What actually shipped
The project now includes an official add-on for Blender that connects to an external solver backend, rather than replacing Blender’s built-in simulation stack. The add-on acts as a client and runs anywhere Blender runs, including macOS, while the solver engine runs separately. And if you understand higher physics, here is an explainer. Fort the rest of us:

ZOZO’s Contact Solver codebase lives on GitHub, and the solver is a contact solver for physics-based simulations involving shells, solids, and rods. The project uses the Apache License 2.0, which you may use, modify, and redistribute the code in commercial products, including proprietary software, as long as you preserve the required notices.

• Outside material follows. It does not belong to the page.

DFT-PBEsol predicts that polar orthorhombic (Pca21) ZrO2 with Sr on 3.12% of the cation sites and compensating vacancies on 1.56% of the O sites ((001) film at +2% biaxial strain, one quasi-random Zr31SrO63 cell, uniform polarization reversal through the tetragonal structure) (remark: not checked against measurements; the tetragonal structure is no minimum here, so the path may pass by others) has an energy of the reversed state relative to the start, with the dopants left in place of 16.6 meV per formula unit and a spontaneous polarization (half the charge switched along c) of 41.8 μC/cm². DFT-r2SCAN gives polar orthorhombic (Pca21) ZrO2 with uncompensated vacancies on 6.25% of the O sites (stress-free, Zr32O60 cell, uniform polarization reversal through the tetragonal structure) (remark: not checked against measurements) an energy of the reversed state relative to the start, with the dopants left in place of 0.3 meV per formula unit and a spontaneous polarization (half the charge switched along c) of 55.3 μC/cm². r²SCAN+rVV10 gives polar orthorhombic (Pca21) ZrO2 with Ge on 6.25% of the cation sites (stress-free, one quasi-random Zr30Ge2O64 cell, uniform polarization reversal through the tetragonal structure) (remark: not checked against measurements) an energy of the reversed state relative to the start, with the dopants left in place of 10.1 meV per formula unit and a spontaneous polarization (half the charge switched along c) of 43.6 μC/cm². DFT-PBEsol predicts that Hf$_{0.5}$Zr$_{0.5}$O$_{2}$ (polar orthorhombic, No. 29) doped with La and Ta on 12.5% and 12.5% of the cation sites respectively (stress-free, one quasi-random Hf12Zr12La4Ta4O64 cell, uniform polarization reversal with the polar and spacer layers swapping roles) (remark: not checked against measurements; the polar phase is strongly distorted) has an energy of the reversed state relative to the start, with the dopants left in place of -14.4 meV per formula unit and a spontaneous polarization (half the charge switched along c) of 40.3 μC/cm². DFT-r2SCAN predicts that Pca2₁ ZrO$_{2}$ with 6.25% Cr on cation sites, compensated by vacancies on 1.56% of O sites (stress-free, one quasi-random Zr30Cr2O63 cell, uniform polarization reversal through the tetragonal structure) (remark: not checked against measurements) has an energy of the reversed state relative to the start, with the dopants left in place of 27.9 meV per formula unit and a spontaneous polarization (half the charge switched along c) of 44.4 μC/cm². r²SCAN+rVV10 predicts that polar orthorhombic (Pca21) ZrO2 with uncompensated vacancies on 3.12% of the O sites (stress-free, Zr32O62 cell, uniform polarization reversal with the polar and spacer layers swapping roles) (remark: not checked against measurements; an electronic state is unsure; a structure wasn't relaxed in its final electronic state) has an energy of the reversed state relative to the start, with the dopants left in place of 13.9 meV per formula unit. r²SCAN+rVV10 predicts that Ce-alloyed polar Pca2₁ ZrO$_{2}$ with Ce on 6.25% of cation sites ((111) film at -3% biaxial strain, one quasi-random Zr30Ce2O64 cell, uniform polarization reversal with the polar and spacer layers swapping roles) (remark: not checked against measurements) has an energy of the reversed state relative to the start, with the dopants left in place of 0.0 meV per formula unit, a spontaneous polarization (half the charge switched along c) of 54.6 μC/cm² and a spontaneous polarization (normal to the film) of 33.0 μC/cm². DFT (LDA) predicts that Pca2₁ Hf$_{0.5}$Zr$_{0.5}$O$_{2}$ with 3.12% Ca on cation sites, compensated by vacancies on 1.56% of O sites ((111) film at +3% biaxial strain, one quasi-random Zr16Hf15CaO63 cell, uniform polarization reversal with the polar and spacer layers swapping roles) (remark: not checked against measurements) has an energy of the reversed state relative to the start, with the dopants left in place of 10.0 meV per formula unit and a spontaneous polarization (half the charge switched along c) of 44.2 μC/cm². r²SCAN+rVV10 predicts that polar orthorhombic (Pca21) Hf0.5Zr0.5O2 with Mg on 3.12% of the cation sites and compensating vacancies on 1.56% of the O sites ((111) film at +1% biaxial strain, one quasi-random Zr16Hf15MgO63 cell, uniform polarization reversal with the polar and spacer layers swapping roles) (remark: not checked against measurements) has an energy of the reversed state relative to the start, with the dopants left in place of 14.9 meV per formula unit, a spontaneous polarization (half the charge switched along c) of 48.2 μC/cm² and a spontaneous polarization (normal to the film) of 27.8 μC/cm². DFT (LDA) predicts that Pca2₁ HfO$_{2}$ with 6.25% Ni on cation sites, compensated by vacancies on 3.12% of O sites (stress-free, one quasi-random Hf30Ni2O62 cell, uniform polarization reversal with the polar and spacer layers swapping roles) (remark: not checked against measurements) has an energy of the reversed state relative to the start, with the dopants left in place of 39.3 meV per formula unit and a spontaneous polarization (half the charge switched along c) of 48.2 μC/cm². DFT-PBEsol predicts that polar orthorhombic (Pca21) HfO2 with Gd on 12.5% of the cation sites and Ta on 12.5% of the cation sites (stress-free, one quasi-random Hf24Gd4Ta4O64 cell, uniform polarization reversal with the polar and spacer layers swapping roles) (remark: not checked against measurements) has an energy of the reversed state relative to the start, with the dopants left in place of -8.3 meV per formula unit and a spontaneous polarization (half the charge switched along c) of 52.9 μC/cm². DFT-r2SCAN gives HfO$_{2}$ (polar orthorhombic, No. 29) doped with Y and Ta on 6.25% and 6.25% of the cation sites respectively (stress-free, one quasi-random Hf28Y2Ta2O64 cell, uniform polarization reversal with the polar and spacer layers swapping roles) (remark: not checked against measurements) an energy of the reversed state relative to the start, with the dopants left in place of -1.9 meV per formula unit and a spontaneous polarization (half the charge switched along c) of 51.5 μC/cm². DFT (LDA) predicts that polar orthorhombic (Pca21) Hf0.5Zr0.5O2 with Ti on 6.25% of the cation sites ((111) film at 0% biaxial strain, one quasi-random Hf15Zr15Ti2O64 cell, uniform polarization reversal with the polar and spacer layers swapping roles) (remark: not checked against measurements) has an energy of the reversed state relative to the start, with the dopants left in place of -0.1 meV per formula unit and a spontaneous polarization (half the charge switched along c) of 57.3 μC/cm². DFT-PBEsol predicts that orthorhombic Pca2_1 ZrO$_{2}$ with Gd and Ge on 6.25% and 3.12% of the cation sites and compensating V_O on 1.56% of the O sites (stress-free, one quasi-random Zr29Gd2GeO63 cell, uniform polarization reversal through the tetragonal structure) (remark: not checked against measurements) has an energy of the reversed state relative to the start, with the dopants left in place of 21.7 meV per formula unit and a spontaneous polarization (half the charge switched along c) of 45.0 μC/cm². DFT-PBEsol predicts that orthorhombic Pca2_1 Hf$_{0.5}$Zr$_{0.5}$O$_{2}$ with Y and Sc on 6.25% and 6.25% of the cation sites and compensating V_O on 3.12% of the O sites (stress-free, one quasi-random Hf14Zr14Y2Sc2O62 cell, uniform polarization reversal through the tetragonal structure) (remark: not checked against measurements; the polar phase is strongly distorted) has an energy of the reversed state relative to the start, with the dopants left in place of 13.3 meV per formula unit and a spontaneous polarization (half the charge switched along c) of 36.9 μC/cm². DFT-PBEsol predicts that polar orthorhombic (Pca21) HfO2 with La on 3.12% of the cation sites, Al on 3.12% of the cation sites and compensating vacancies on 1.56% of the O sites (stress-free, one quasi-random Hf30LaAlO63 cell, uniform polarization reversal with the polar and spacer layers swapping roles) (remark: not checked against measurements) has an energy of the reversed state relative to the start, with the dopants left in place of 17.3 meV per formula unit and a spontaneous polarization (half the charge switched along c) of 48.3 μC/cm².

A release tagged “Blender Add-on 1.0.6” has support for armature-driven deformable colliders and bug fixes related to paths containing empty spaces. That is a very production-shaped patch note, because file paths love whitespace even when pipelines do not.

The headline features, minus the marketing glitter
The add-on is exposing finite element deformable and penetration-free contacts, plus strictly strain-limited cloth intended not to stretch like rubber. That last bit aims at the old pain point where cltoh behaves like chewing gum under stress.
The tool targets cloud-deployed GPUs, with examples such as vast.ai and AWS, while still allowing local runs if you have a powerful NVIDIA GPU. It also states the workflow can run locally or remotely on Windows and Linux, with macOS supported via a remote solver engine because CUDA does not run there. Why would it.
The core technology is backed by a peer-reviewed publication in Transactions on Graphics for SIGGRAPH Asia 2024.
Hardware and deployment reality
The installation makes the split explicit: the add-on is just a client, but the solver backend requires an NVIDIA GPU with CUDA 12.x. That makes the tool’s core constraint very clear: your workstation can be lightweight, but your backend needs serious GPU muscle. There are multiple ways to connect to a backend, including running on the same machine, using an SSH-reachable Linux host, using a Docker container, or using a Windows workstation. In other words, it is built for the common studio pattern where artists drive a tool from a DCC while compute happens elsewhere.
The repository also includes a section on deploying on cloud services and includes example hourly costs for specific setups, such as approximately €0.76 per hour for a Scaleway setup and around $1 per hour for a described Amazon instance configuration. Those numbers relate to the referenced cloud configurations, not a license fee for the tool itself. And not the pricing when you did saomething a little bit wrong and are accumulating AWS-bills like a torado in a bank. You know what I am talking about.